The first person to use radio waves for communication was the Italian inventor Guglielmo Marconi (1874–1937). He made experiments in 1895 and submitted his patent application ‘‘Improvements in transmitting electrical impulses and signals and in apparatus therefor’’ in England in 1896. In 1901, Marconi, using his wireless telegraph, succeeded in sending the letter S in Morse code from Poldhu in Cornwall across the Atlantic to St. Johns in Newfoundland. Because the distance was over 3,000 km, this experiment demonstrated that radio waves could be sent beyond the horizon, contrary to the common belief of that time. The Russian physicist Alexander Popov (1859–1906) made experiments nearly simultaneously with Marconi. He demonstrated his apparatus in 1896 to a scientific audience in St. Petersburg.
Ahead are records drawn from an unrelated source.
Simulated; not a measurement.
{"formula": "Mn2ScO6", "space_group": "P-31m", "property": "electric field gradients and quadrupole couplings", "method": {"name": "r²SCAN+U (U = 1.7 eV on Mn)", "program": "dft", "known_error": "In our tests on 74 crystals, none a known magnet or with a U, 83 quadrupole couplings lay typically 10% from the measured ones, but small ones can be far off, and in four salts with nearly degenerate d orbitals Fe's Mössbauer splittings were mostly 1.6 to 3 times too large."}, "notes": ["The gradients are for atoms at rest. Vzz is the tensor's principal value of largest size. A coupling is the size of eQVzz/h, for the isotope's tabulated quadrupole moment Q (Stone, IAEA, INDC(NDS)-0833, 2021).", "The gradients are those of the magnetic state, whose order, uneven filling of the orbitals or slight distortion can give a site a gradient or an asymmetry that the structure's symmetry forbids. Where it makes a site's atoms differ, the largest is given. An NQR line leaves out the hyperfine field of that order, which would split it.", "The remaining notes are on the crystal's structure and ground state.", "r²SCAN+U can choose the wrong magnetic order, or give one to a crystal that really has none."], "caution": "Some of these results are doubtful; see the notes after them.", "values": {"sites": {"Mn": {"Vzz_1e21_V_per_m2": 0.87, "asymmetry": 0.0, "isotope": "55Mn", "quadrupole_coupling_size_MHz": 6.91, "highest_NQR_line_MHz": 2.07}, "Sc": {"Vzz_1e21_V_per_m2": -0.98, "asymmetry": 0.0, "Vzz_axis": "along c", "isotope": "45Sc", "quadrupole_coupling_size_MHz": 5.2, "highest_NQR_line_MHz": 1.11}, "O": {"Vzz_1e21_V_per_m2": -4.73, "asymmetry": 0.35, "isotope": "17O", "quadrupole_coupling_size_MHz": 2.93, "highest_NQR_line_MHz": 0.858}}}, "structure": {"cell": {"a": 4.874, "c": 4.491}, "sites": [["Mn", "2c", "1/3", "2/3", 0], ["Sc", "1b", 0, 0, 0.5], ["O", "6k", 0.3553, 0, 0.2279]], "relaxed_in": "r²SCAN+U (U = 1.7 eV on Mn)", "starting_structure": "a calculated one from the Alexandria database"}, "ground_state": {"method": "r²SCAN+U", "program": "dft", "energy_above_hull_meV_per_atom": 82, "magnetic_order": "ferromagnetic"}, "notes_on_the_results": {"notes": ["At Mn and O, a coarser mesh of k-points may change the gradient by up to a quarter, or by 0.04 × 10²¹ V/m² where it is small.", "The remaining notes are on the crystal's structure and ground state.", "The electrons with a U may settle in several states, and this is the lowest that a search found in this cell.", "The crystal comes out as a metal with its U, which suits insulators: a U favours moments, and an order of charges or orbitals that would open a gap can be missed."]}, "run_times": {"this_property": ["r²SCAN+U single point with electric field gradients, 2 runs (9 atoms, spin-polarised): 32 s (2,366 k-points) and 70 s (5,202 k-points) on 16 vCPUs (AMD EPYC)."]}}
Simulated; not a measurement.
{"formula": "Sc4AuInC2", "space_group": "P-6m2", "property": "Bader charges", "method": {"name": "r²SCAN, with Bader's analysis of the density", "program": "our DFT code", "known_error": "In our tests on over 100 crystals, our DFT code's and VASP's mean charges of an element differed by 0.01 e in the median, and by about 0.3 e at most, in perchlorates, where our DFT code's match a calculation with all the electrons."}, "notes": ["A Bader charge is not an oxidation state: in a salt it's usually smaller, and in an alloy it also counts how the atoms share the space.", "Our own script averages the atoms' charges, and gives any maximum of the density on a bond between two like atoms of a non-metal or metalloid to those atoms.", "Electrons between the atoms, as in an electride, count as an atom's unless the density has a maximum there.", "The values leave out spin–orbit coupling."], "caution": "The crystal's structure or ground state is in some doubt; see the notes after the results.", "values": {"mean_charges_e": {"Sc": 1.66, "Au": -1.12, "In": -1.08, "C": -2.22}, "mean_basin_volumes_Å3": {"Sc": 10.8, "Au": 28.1, "In": 33.9, "C": 18.0}}, "structure": {"cell": {"a": 3.375, "c": 14.304}, "sites": [["Sc", "2g", 0, 0, 0.3213], ["Sc", "2h", "1/3", "2/3", 0.1517], ["Au", "1a", 0, 0, 0], ["In", "1d", "1/3", "2/3", 0.5], ["C", "2i", "2/3", "1/3", 0.2346]], "relaxed_in": "r²SCAN", "starting_structure": "a calculated one from the Open Quantum Materials Database"}, "ground_state": {"method": "r²SCAN", "program": "our DFT code", "energy_above_hull_meV_per_atom": 61, "magnetic_order": "ferromagnetic", "kind_of_order_is_decided_in_this_method": false}, "notes_on_the_results": {"notes": ["The remaining notes are on the crystal's structure and ground state.", "The magnetic order is undecided, since a rougher run with opposed spins, which are slight within the atomic spheres, ended near or below parallel spins and wasn't followed up. DFT often gives a metal weak moments that the real one lacks, so this one's may not be real."]}, "run_times": {"this_property": ["Our DFT code, r²SCAN single point with Bader charges (8 atoms, 900 k-points, spin-polarised): 97 s on 4 vCPUs (AMD EPYC)."]}}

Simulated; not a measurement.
{"formula": "Mo2C", "space_group": "Pbcn", "property": "relaxed structure and ground state", "method": {"name": "PBE+D3", "program": "dft", "in_general": "The crystal is relaxed with density functional theory in a plane-wave PAW code, using PBE+D3, with spin. That is PBE, a GGA functional, with the D3(BJ) correction for dispersion forces. DFT starts from a learned potential's guess (PET-MAD or PET-OMat) where that lies near the starting structure, and from the starting structure too where the guess goes far. A few collinear magnetic orders are tried wherever a moment survives, and the relaxation keeps the starting symmetry unless such an order lowers it. All this is at 0 K, for perfectly ordered crystals, without zero-point energy, spin–orbit coupling or a Hubbard U."}, "values": {"volume_Å3_per_atom": 12.22, "density_g_per_cm3": 9.24, "formation_energy_eV_per_atom": -0.152, "band_gap_eV": 0.0, "magnetic_order": "none"}, "structure": {"cell": {"a": 4.707, "b": 6.011, "c": 5.18}, "sites": [["Mo", "8d", 0.245, 0.1221, 0.0798], ["C", "4c", 0, 0.3773, 0.25]], "relaxed_in": "PBE+D3", "starting_structure": "a calculated one from the Materials Project", "before_relaxation": {"space_group": "Pbcn", "cell": {"a": 4.729, "b": 6.053, "c": 5.21}, "sites": [["Mo", "8d", 0.2455, 0.122, 0.0795], ["C", "4c", 0, 0.3775, 0.25]]}}, "notes_on_the_results": {"notes": ["Relaxed Mo₂C: space group Pbcn, 12 atoms in the primitive cell, 12.22 Å³ per atom, 9.24 g/cm³", "Neighbours: Mo has 3 C (2 at 2.09 and 1 at 2.11 Å) and 12 Mo at 2.86 to 3.01 Å. C has 6 Mo (4 at 2.09 and 2 at 2.11 Å) [CMo₆ octahedron].", "Formation energy: −0.152 eV per atom, from bcc Mo (space group Im-3m) and graphite (space group P6_3/mmc).", "Magnetism: no moments. No lower state came from starting with parallel spins.", "Band gap (PBE+D3): none, so it is a metal. The density of states at the Fermi level, averaged over about 0.1 eV, is 0.54 per eV per atom."]}, "run_times": {"this_calculation": ["PBE+D3 single point, 5 runs (12 atoms): from 7 s (240 k-points, light settings) to 13 s (588 k-points) on 4 vCPUs (AMD EPYC), summing to 49 s.", "PBE+D3 relaxation, 2 runs (12 atoms): 5 s (252 k-points, 6 steps) and 8 s (588 k-points, 4 steps) on 16 vCPUs (AMD EPYC).", "PBE+D3 single point with band energies (12 atoms, 300 k-points, bands at 270 k-points): 7 s on 16 vCPUs (AMD EPYC).", "s-dftd3, D3 dispersion energies at several volumes (12 atoms): 1 s on 4 vCPUs (Intel Xeon).", "Together these used 8.7 vCPU-minutes."]}}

Hertz used a spark gap between antenna terminals as a receiver. In 1891, the French physicist Edouard Branly (1846–1940) published a better detector, a coherer. It was based on the properties of small metal particles between two electrodes in an evacuated glass tube. Both Marconi and Popov used coherers in their early experiments. The invention of vacuum tubes was a great step forward toward better transmitters and receivers. In 1904, the British physicist John Ambrose Fleming (1849–1945) invented the rectifying vacuum tube, the diode. In 1906 the American inventor Lee De Forest (1873–1961) added a third electrode, called a grid, and thereby invented the triode. The grid controlled the current and made amplification possible. The efficiency of the electron tubes was greatly improved by using concentric cylinders as electrodes. One of the first inventors was the Finnish engineer Eric Tigerstedt (1886–1925), who filed his patent application for such a triode in 1914.

De Forest and the American engineer and inventor Edwin Armstrong (1890–1954) independently discovered regenerative feedback in 1912. This phenomenon was used to produce a continuous carrier wave, which could be modulated by a voice signal. Armstrong invented also the superheterodyne receiver. These techniques made broadcasting possible. AM stations began broadcasting in 1919 and 1920. Regular TV transmissions started in Germany in 1935. Armstrong’s third great broadcasting invention was FM radio, but FM broadcasting was accepted not until after World War II.

 Communication was not the only application of radio waves. Karl Jansky (1905–1950), while studying radio noise at Bell Labs in 1932, detected a steady hiss from our own galaxy, the Milky Way. This was the beginning of radio astronomy. The invention of microwave tubes, of klystron in 1939, and of magnetron in 1940 was essential for the development of microwave radar during World War II. The principle of radar had been introduced much earlier by the German engineer Christian Hu¨lsmeyer (1881–1957), who made experiments in 1903. Due to the lack of financing, the idea was abandoned until 1922, when Marconi proposed using radar for detecting ships in fog.

The Radiation Laboratory, which was established at the Massachusetts Institute of Technology during World War II, had a great impact on the development of radio engineering. Many leading American physicists were gathered there to develop radar, radionavigation, microwave components, microwave theory, electronics, and education in the field, and gave written 27 books on the research conducted there. The rectifying properties of semiconductors were noted in the late nineteenth century. However, the development of semiconductor devices was slow because vacuum tubes could do all the necessary operations, such as amplification and detection. A serious study of semiconductors began in the 1940s. The high-frequency capabilities of the point-contact semiconductor diode had already been observed. The invention of the transistor by Bardeen, Brattain, and Shockley started a new era in electronics. Their pointcontact transistor worked for the first time in 1947. The principle of the bipolar junction transistor was proposed the next year

The subsequent development of semiconductor devices is a prerequisite for the radio engineering of today. The continuous development of components and integrated circuits has made it possible to pack more complex functions to an ever-smaller space, which in turn has made possible many modern systems, such as mobile communication, satellite communication, and satellite navigation systems.